This year, three generations filled our large oceanfront house, from my brother's inquisitive, energetic 19-month old baby to my parents - still going strong at 77 and 83 years old.
It hit me hard on our 4th day. It started on my habitual early morning walk on the beach while listening to Ingrid Michaelson's poignant version of Somewhere Over the Rainbow. Then I sat down on my sand chair and wrote a list of activities that I could just picture Josh doing:
- boogie-boarding over waves with his cousin, Greyson
- throwing the football around with cousins, Mitch and Lydia
- watching Star Trek in the in-house theatre room
- snoozing on the couch with the dogs
- playing poker
- discussing Dr. Who with Ava
- playing pool with uncle Steve and Greyson
- catching sand crabs
- in the jacuzzi with his sisters
- flirting with baby Keilani
I fell into the grief vortex, wracked with pain and sorrow, sobbing as if it happened yesterday. My attempts to describe these feelings were scribbled on the blank pages:
It is still painful - feels raw - piercing right to the depths of my heart and soul - a mother's pain...
- never ending
- emotional torture
- lazer sharp, pointed, stabbing pain - making it difficult to breathe
- fueled by guilt, regret, remorse
- a longing for life which will never be fulfilled
- a deep, profound sadness which feels bottomless
- like a boat which enjoyed calm seas and is now pummeled by waves - relentless, furious, uncaring, fierce, brutal, attacking
I was exhausted the next day - spent and drained.

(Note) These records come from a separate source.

First-principles data

[PET-MAD-S 1.6 (machine-learned potential)] Al4Ir5RuMo2 [#139], +1.6% uniaxial strain along [100]: E(ε) − E(0) = 3.251 meV atom⁻¹, uniaxial stress (+ tensile, − compressive) = 4.661 GPa
[DFT (PBEsol)] ordered PbCdS1.5Te0.5 [#6], +4.5% uniaxial strain along [010]: E(ε) − E(0) = 5.999 meV atom⁻¹, uniaxial stress (+ tensile, − compressive) = 1.433 GPa
[rev-vdW-DF2] WSTe [P-3m1], +1.6% biaxial strain in the (0001) plane: E(ε) − E(0) = 6.442 meV atom⁻¹, average in-plane stress (σ_xx + σ_yy)/2 (tensile > 0) = 3.154 GPa
[N12] pyrite-type SiN2, +2% uniaxial strain along [111]: E(ε) − E(0) = 7.371 meV atom⁻¹, uniaxial stress (+ tensile, − compressive) = 16.99 GPa
[SevenNet-0 (machine-learned potential)] HfK2Cl2I4 [#12], +1.2% uniaxial strain along [001]: E(ε) − E(0) = 0.193 meV atom⁻¹, uniaxial stress (+ tensile, − compressive) = 0.130 GPa
[PET-OMAD-S (machine-learned potential)] NbZrAs [#139], -1.6% biaxial strain in the (001) plane: E(ε) − E(0) = 7.068 meV atom⁻¹, average in-plane stress (σ_xx + σ_yy)/2 (tensile > 0) = -4.241 GPa
[DFT (PBEsol)] Hg3ZnS2Te2 [Pmm2], +2.4% biaxial strain in the (001) plane, other dimensions held: E(ε) − E(0) = 10.69 meV atom⁻¹, average in-plane stress (σ_xx + σ_yy)/2 (tensile > 0) = 2.415 GPa
[DFT (PBEsol)] AlGa2NP2 [#156], +2% biaxial strain in the (0001) plane: E(ε) − E(0) = 8.192 meV atom⁻¹, average in-plane stress (σ_xx + σ_yy)/2 (tensile > 0) = 3.770 GPa
[SevenNet-l3i5 (machine-learned potential)] η-AuSn4 [Ccce], +1.6% biaxial strain in the (010) plane, other dimensions held: E(ε) − E(0) = 3.328 meV atom⁻¹, average in-plane stress (σ_xx + σ_yy)/2 (tensile > 0) = 1.193 GPa
[DFT (PBEsol)] Zn2BeHgS2Se2 [#3], +3% shear strain between [001] and [010]: E(ε) − E(0) = 2.279 meV atom⁻¹, shear stress τ = 1.178 GPa
[PBEsol+U] AgCuB2S4 [#82], +1.2% biaxial strain in the (100) plane: E(ε) − E(0) = 1.829 meV atom⁻¹, average in-plane stress (σ_xx + σ_yy)/2 (tensile > 0) = 1.701 GPa
[PET-OMat-S (machine-learned potential)] CoKO2 [#129], +2% biaxial strain in the (001) plane (remark: not the ground state): E(ε) − E(0) = 6.271 meV atom⁻¹, average in-plane stress (σ_xx + σ_yy)/2 (tensile > 0) = 3.370 GPa
[r²SCAN+rVV10] InAuNiSn [P3m1], -0.75% biaxial strain in the (11-20) plane (remark: doubtful): E(ε) − E(0) = 0.815 meV atom⁻¹
[DFT (PBEsol)] Ga2PN [#123], +2.4% biaxial strain in the (001) plane (remark: doubtful): E(ε) − E(0) = 12.35 meV atom⁻¹
[r²SCAN+D3(BJ)] δ-AuSn [P63/mmc], +2.4% biaxial strain in the (0001) plane (remark: doubtful): E(ε) − E(0) = 13.60 meV atom⁻¹
[DFT (PBEsol)] In5P4Sb [Cm], +1% uniaxial strain along [100]: E(ε) − E(0) = 0.750 meV atom⁻¹, uniaxial stress (+ tensile, − compressive) = 0.899 GPa
[PET-OMAD-S (machine-learned potential)] Sn4CuPd2 [#166], +3.6% shear strain between [0001] and [1-100]: E(ε) − E(0) = 2.974 meV atom⁻¹, shear stress τ = 1.292 GPa
[PET-MAD-S 1.6 (machine-learned potential)] ordered Hf0.2Zr0.8 [#71], -2% biaxial strain in the (010) plane: E(ε) − E(0) = 9.882 meV atom⁻¹, average in-plane stress (σ_xx + σ_yy)/2 (tensile > 0) = -3.541 GPa
[WC] ZnBeTe2 [#115], +0.75% uniaxial strain along [001]: E(ε) − E(0) = 0.205 meV atom⁻¹, uniaxial stress (+ tensile, − compressive) = 0.436 GPa
[BEEF-vdW] Al2ScN3 [#119], +2% uniaxial strain along [001], other dimensions held: E(ε) − E(0) = 3.435 meV atom⁻¹, uniaxial stress (+ tensile, − compressive) = 4.764 GPa
[DFT (r2SCAN)] ordered In0.6Al0.4As0.6Sb0.4 [#160], +1.5% biaxial strain in the (10-10) plane: E(ε) − E(0) = 4.165 meV atom⁻¹, average in-plane stress (σ_xx + σ_yy)/2 (tensile > 0) = 1.554 GPa
[vdW-DF-C09] Cu2GeSSe2 [#36], +2.4% biaxial strain in the (010) plane, other dimensions held: E(ε) − E(0) = 11.08 meV atom⁻¹, average in-plane stress (σ_xx + σ_yy)/2 (tensile > 0) = 3.320 GPa
[PET-MAD-S 1.6 (machine-learned potential)] cubic titanium trialuminide, +1.5% shear strain between [110] and [001]: E(ε) − E(0) = 0.808 meV atom⁻¹, shear stress τ = 1.156 GPa
[PET-MAD-S 1.6 (machine-learned potential)] B3 magnesium telluride, +2% uniaxial strain along [001], other dimensions held: E(ε) − E(0) = 1.951 meV atom⁻¹, uniaxial stress (+ tensile, − compressive) = 0.876 GPa
[PET-OMat-S (machine-learned potential)] CrBa2SbO6 [#225], +1.5% biaxial strain in the (111) plane: E(ε) − E(0) = 5.656 meV atom⁻¹, average in-plane stress (σ_xx + σ_yy)/2 (tensile > 0) = 4.316 GPa
[MACE-MPA-0 (machine-learned potential)] NiPtGe2Si2 [#166], +2.4% uniaxial strain along [0001], other dimensions held: E(ε) − E(0) = 5.386 meV atom⁻¹, uniaxial stress (+ tensile, − compressive) = 4.362 GPa
[Stillinger-Weber (force field)] ordered ZnS0.4Se0.2Te0.4 [#8], -1% biaxial strain in the (001) plane: E(ε) − E(0) = 2.035 meV atom⁻¹, average in-plane stress (σ_xx + σ_yy)/2 (tensile > 0) = -1.387 GPa
[MACE-MPA-0 (machine-learned potential)] Zn5MgS2Se4 [#8], -1.5% uniaxial strain along [001]: E(ε) − E(0) = 1.488 meV atom⁻¹, uniaxial stress (+ tensile, − compressive) = -1.373 GPa
[DFT (r2SCAN)] Sr2Ga2Al2TeS7 [Cm], -2.4% uniaxial strain along [100]: E(ε) − E(0) = 2.339 meV atom⁻¹, uniaxial stress (+ tensile, − compressive) = -1.276 GPa
[PET-OMAD-S (machine-learned potential)] Al3CoPt2 [#123], +0.75% uniaxial strain along [110]: E(ε) − E(0) = 0.377 meV atom⁻¹, uniaxial stress (+ tensile, − compressive) = 1.260 GPa
[DFT (r2SCAN)] ordered Al0.5Ga0.5N [#160], +1.6% biaxial strain in the (0001) plane, other dimensions held: E(ε) − E(0) = 8.827 meV atom⁻¹, average in-plane stress (σ_xx + σ_yy)/2 (tensile > 0) = 7.833 GPa
[DFT (PBEsol)] galena (lead(II) sulfide), +2% biaxial strain in the (111) plane: E(ε) − E(0) = 5.139 meV atom⁻¹, average in-plane stress (σ_xx + σ_yy)/2 (tensile > 0) = 1.538 GPa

{"compound": "InAs/In0.3125Ga0.6875As0.1875Sb0.8125 on InAs(001)", "method": "HSE06 + SOC", "conduction-band offset (In0.3125Ga0.6875As0.1875Sb0.8125 minus InAs) [eV]": 0.600, "valence-band offset (InAs minus In0.3125Ga0.6875As0.1875Sb0.8125) [eV]": -0.599, "computed band gap E_g of InAs [eV]": 0.300, "computed band gap E_g of In0.3125Ga0.6875As0.1875Sb0.8125 [eV]": 0.301}
{"compound": "Ge/Ge0.40625Si0.59375 heterojunction (substrate: Ge0.40625Si0.59375(001))", "method": "HSE06 + SOC", "conduction-band offset (Ge0.40625Si0.59375 minus Ge) [eV]": -0.305, "valence-band offset (Ge minus Ge0.40625Si0.59375) [eV]": 0.618, "computed band gap E_g of Ge [eV]": 0.664, "computed band gap E_g of Ge0.40625Si0.59375 [eV]": 0.978}
{"compound": "Hg0.3125Zn0.5625Cd0.125S/Al0.25Ga0.75As0.4375P0.5Sb0.0625 heterojunction (substrate: Ge(110))", "method": "HSE06 + SOC", "remark": "this method failed a lab check: barrier for electrons", "conduction-band offset (Al0.25Ga0.75As0.4375P0.5Sb0.0625 minus Hg0.3125Zn0.5625Cd0.125S) [eV]": 0.936}
{"compound": "Ge0.40625Si0.59375/Sn0.09375Si0.90625 heterojunction (substrate: Si0.75Ge0.25(001))", "method": "HSE06 + SOC", "conduction-band offset (Sn0.09375Si0.90625 minus Ge0.40625Si0.59375) [eV]": -0.169, "valence-band offset (Ge0.40625Si0.59375 minus Sn0.09375Si0.90625) [eV]": 0.036, "computed band gap E_g of Ge0.40625Si0.59375 [eV]": 0.951, "computed band gap E_g of Sn0.09375Si0.90625 [eV]": 0.818}
{"compound": "Ga0.25In0.75As/AlSb heterojunction (substrate: GaSb(110))", "method": "HSE06 + SOC", "conduction-band offset (AlSb minus Ga0.25In0.75As) [eV]": 1.481, "valence-band offset (Ga0.25In0.75As minus AlSb) [eV]": -0.166, "computed band gap E_g of Ga0.25In0.75As [eV]": 0.118, "computed band gap E_g of AlSb [eV]": 1.433}
{"compound": "AlP0.6875As0.3125/Al0.3125Ga0.6875As0.625P0.375 heterojunction (substrate: GaAs(001))", "method": "HSE06 + SOC", "conduction-band offset (Al0.3125Ga0.6875As0.625P0.375 minus AlP0.6875As0.3125) [eV]": 0.481, "valence-band offset (AlP0.6875As0.3125 minus Al0.3125Ga0.6875As0.625P0.375) [eV]": -0.495, "computed band gap E_g of AlP0.6875As0.3125 [eV]": 1.880, "computed band gap E_g of Al0.3125Ga0.6875As0.625P0.375 [eV]": 1.866}
{"compound": "InP0.3125As0.6875/Ga0.0625In0.9375As heterojunction (substrate: InP0.3125As0.6875(110))", "method": "HSE06 + SOC", "conduction-band offset (Ga0.0625In0.9375As minus InP0.3125As0.6875) [eV]": -0.120, "valence-band offset (InP0.3125As0.6875 minus Ga0.0625In0.9375As) [eV]": -0.147, "computed band gap E_g of InP0.3125As0.6875 [eV]": 0.606, "computed band gap E_g of Ga0.0625In0.9375As [eV]": 0.339}
{"compound": "SrSn0.75Hf0.25O3/Y0.5La0.5ScO3 heterojunction (substrate: NdScO3(001))", "method": "a dielectric-dependent hybrid + SOC", "remark": "this method failed a lab check: barrier for electrons", "conduction-band offset (Y0.5La0.5ScO3 minus SrSn0.75Hf0.25O3) [eV]": 1.519}
{"compound": "KTaO3/BiSc0.75Al0.25O3 heterojunction (substrate: BiSc0.75Al0.25O3(001))", "method": "a dielectric-dependent hybrid + SOC", "remark": "this method failed a lab check: barrier for electrons", "conduction-band offset (BiSc0.75Al0.25O3 minus KTaO3) [eV]": 0.466}
{"compound": "β-Ga2O3/β-In0.25Al0.75GaO3 heterojunction (substrate: β-Ga2O3(−201))", "method": "a dielectric-dependent hybrid + SOC", "conduction-band offset (β-In0.25Al0.75GaO3 minus β-Ga2O3) [eV]": 0.544, "computed band gap E_g of β-Ga2O3 [eV]": 5.050, "computed band gap E_g of β-In0.25Al0.75GaO3 [eV]": 5.527}
{"compound": "LaIn0.25Sc0.75O3/SrHf0.75Zr0.25O3 heterojunction (substrate: LaIn0.25Sc0.75O3(001))", "method": "a dielectric-dependent hybrid + SOC", "remark": "this method failed a lab check: barrier for electrons", "conduction-band offset (SrHf0.75Zr0.25O3 minus LaIn0.25Sc0.75O3) [eV]": -0.679}
{"compound": "InP0.75As0.25/Al0.4375In0.5625As heterojunction (substrate: InP(001))", "method": "HSE06 + SOC", "conduction-band offset (Al0.4375In0.5625As minus InP0.75As0.25) [eV]": 0.264, "valence-band offset (InP0.75As0.25 minus Al0.4375In0.5625As) [eV]": -0.065, "computed band gap E_g of InP0.75As0.25 [eV]": 1.094, "computed band gap E_g of Al0.4375In0.5625As [eV]": 1.293}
We ran WC on a (001) slab of RuPt2 (space group I4/mmm) (11.7 Å thick film) (remark: doubtful: it includes the strain energy of another functional's geometry) and found that its E_surf is 1.92 J/m². When a (100) slab of Pd5In2Ge (space group Pbam) (11.2 Å thick film) is calculated with rev-vdW-DF2 (remark: doubtful: it includes the strain energy of another functional's geometry), the E_surf is 1.14 J/m². When a (100) slab of Ni3Si (space group I4/mmm) (8.7 Å thick film) is calculated with r2SCAN+rVV10, the E_surf is 2.72 J/m². When a (010) slab of InGaAsSb (space group Cm) (10.8 Å thick film) is calculated with PBEsol, the E_surf is 0.48 J/m². We ran PBEsol+D3(BJ) on a (010) slab of SrTlO2Br (space group P2_1/m) (6.5 Å thick film) (remark: doubtful: it includes the strain energy of another functional's geometry) and found that its E_surf is 0.62 J/m². We ran SG4 on a (110) slab of NiAlGe (space group F-43m) (3.9 Å thick film) (remark: doubtful: it includes the strain energy of another functional's geometry) and found that its E_surf is 1.55 J/m². When a (10-10) slab of Cs2CaCdI6 (space group P-3m1) (7.1 Å thick film) is calculated with LDA (remark: doubtful: it includes the strain energy of another functional's geometry), the E_surf is 0.12 J/m². When a (11-20) slab of Co4PdNi (space group P-6m2) (5.1 Å thick film) is calculated with WC (remark: doubtful: it includes the strain energy of another functional's geometry), the E_surf is 2.82 J/m². When a (110) slab of Cs2Pd3S4 (space group Fmmm) (10.8 Å thick film) is calculated with PBEsol, the E_surf is 0.82 J/m². When a (100) slab of YRhBi2 (space group P4/nmm) (11.3 Å thick film) is calculated with LDA (remark: doubtful: it includes the strain energy of another functional's geometry), the E_surf is 0.88 J/m². We ran PBEsol on a (10-10) slab of LaRhGa (space group P-62m) (6.1 Å thick film) and found that its E_surf is 1.21 J/m². We ran r2SCAN on a (100) slab of Mg2CuInS4 (space group I-42m) (14.0 Å thick film) and found that its E_surf is 1.24 J/m². We ran PBEsol on the (10-10) surface of TaIrCo (space group P63/mmc) (11.0 Å film) and found that its E_surf is 2.83 J/m². We ran MACE-MPA-0 (machine-learned potential) on a (001) slab of Rb2CoF4 (space group I4/mmm) (13.7 Å thick film) and found that its E_surf is 0.05 J/m². We ran LDA on a (11-20) slab of MgTi2C (space group R3m) (6.1 Å thick film) (remark: doubtful: it includes the strain energy of another functional's geometry) and found that its E_surf is 2.27 J/m². We ran HSE12s on the (001) surface of RbNaCdO2 (space group C2/c) (4.8 Å film) (remark: doubtful: it includes the strain energy of another functional's geometry) and found that its E_surf is 0.40 J/m². When a (010) slab of Ba4SbI5 (space group C2/m) (10.1 Å thick film) is calculated with r2SCAN, the E_surf is 0.33 J/m². We ran r2SCAN+rVV10 on a (001) slab of Mn2Zn5 (space group C2/c) (10.2 Å thick film) (remark: not the ground state; doubtful: it includes the strain energy of another functional's geometry) and found that its E_surf is 1.63 J/m². We ran LDA on a (101) slab of Zr4AgZn (space group P4/mmm) (9.4 Å thick film) (remark: doubtful: it includes the strain energy of another functional's geometry) and found that its E_surf is 2.02 J/m². When the (100) surface of Pb3O4 (space group Pbam) (13.6 Å film) is calculated with HSE06, the E_surf is 0.23 J/m². When the (100) surface of W5Ag3 (space group Immm) (8.3 Å film) is calculated with r2SCAN, the E_surf is 2.60 J/m². When the (100) surface of Cu2GeSe2Te (space group Imm2) (8.1 Å film) is calculated with r2SCAN, the E_surf is 0.35 J/m². When the (101) surface of CaFe2Si2 (space group I4/mmm) (7.2 Å film) is calculated with HSE12s (remark: doubtful: it includes the strain energy of another functional's geometry), the E_surf is 1.51 J/m². We ran PBEsol on a (010) slab of Sc2GaAlN4 (space group C2/m) (7.7 Å thick film) and found that its E_surf is 2.62 J/m². When a (11-20) slab of Pd5AgSn3 (space group P6_3/mcm) (7.9 Å thick film) is calculated with HSE12s (remark: doubtful: it includes the strain energy of another functional's geometry), the E_surf is 1.19 J/m². When a (110) slab of MnGa2O4 (space group C2/m) (14.3 Å thick film) is calculated with PBEsol (remark: not the ground state), the E_surf is 0.99 J/m². When the (100) surface of YbAu2Si2 (space group I4/mmm) (8.5 Å film) is calculated with MACE-MPA-0 (machine-learned potential), the E_surf is 0.91 J/m². When a (010) slab of Zr2CoNi (space group P2_1/m) (8.0 Å thick film) is calculated with EAM (force field), the E_surf is 2.00 J/m². We ran PBEsol on the (10-11) surface of Fe7Pt6 (space group R-3m) (4.1 Å film) and found that its E_surf is 2.25 J/m². We ran r2SCAN+D3(BJ) on a (100) slab of Na3VBr6 (space group C2) (6.7 Å thick film) (remark: doubtful: it includes the strain energy of another functional's geometry) and found that its E_surf is 0.25 J/m². We ran HISS on the (010) surface of Sc3NiZn2 (space group Cmmm) (13.7 Å film) (remark: doubtful: it includes the strain energy of another functional's geometry) and found that its E_surf is 1.48 J/m². We ran r2SCAN on a (11-20) slab of LaRhGe (space group P6_3/mmc) (6.4 Å thick film) and found that its E_surf is 1.34 J/m².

The rest of the vacation passed with the awareness of Josh's absence, translated into a dull ache instead of the acute pain. We saw dolphins every day which I've always taken as a sign of Josh's presence. Then on the last day, an unmistakable sign occurred right outside our deck - a huge, beautiful, full rainbow - right on the ocean.
The whole family missed you on this vacation. Thanks for letting us know you were with us.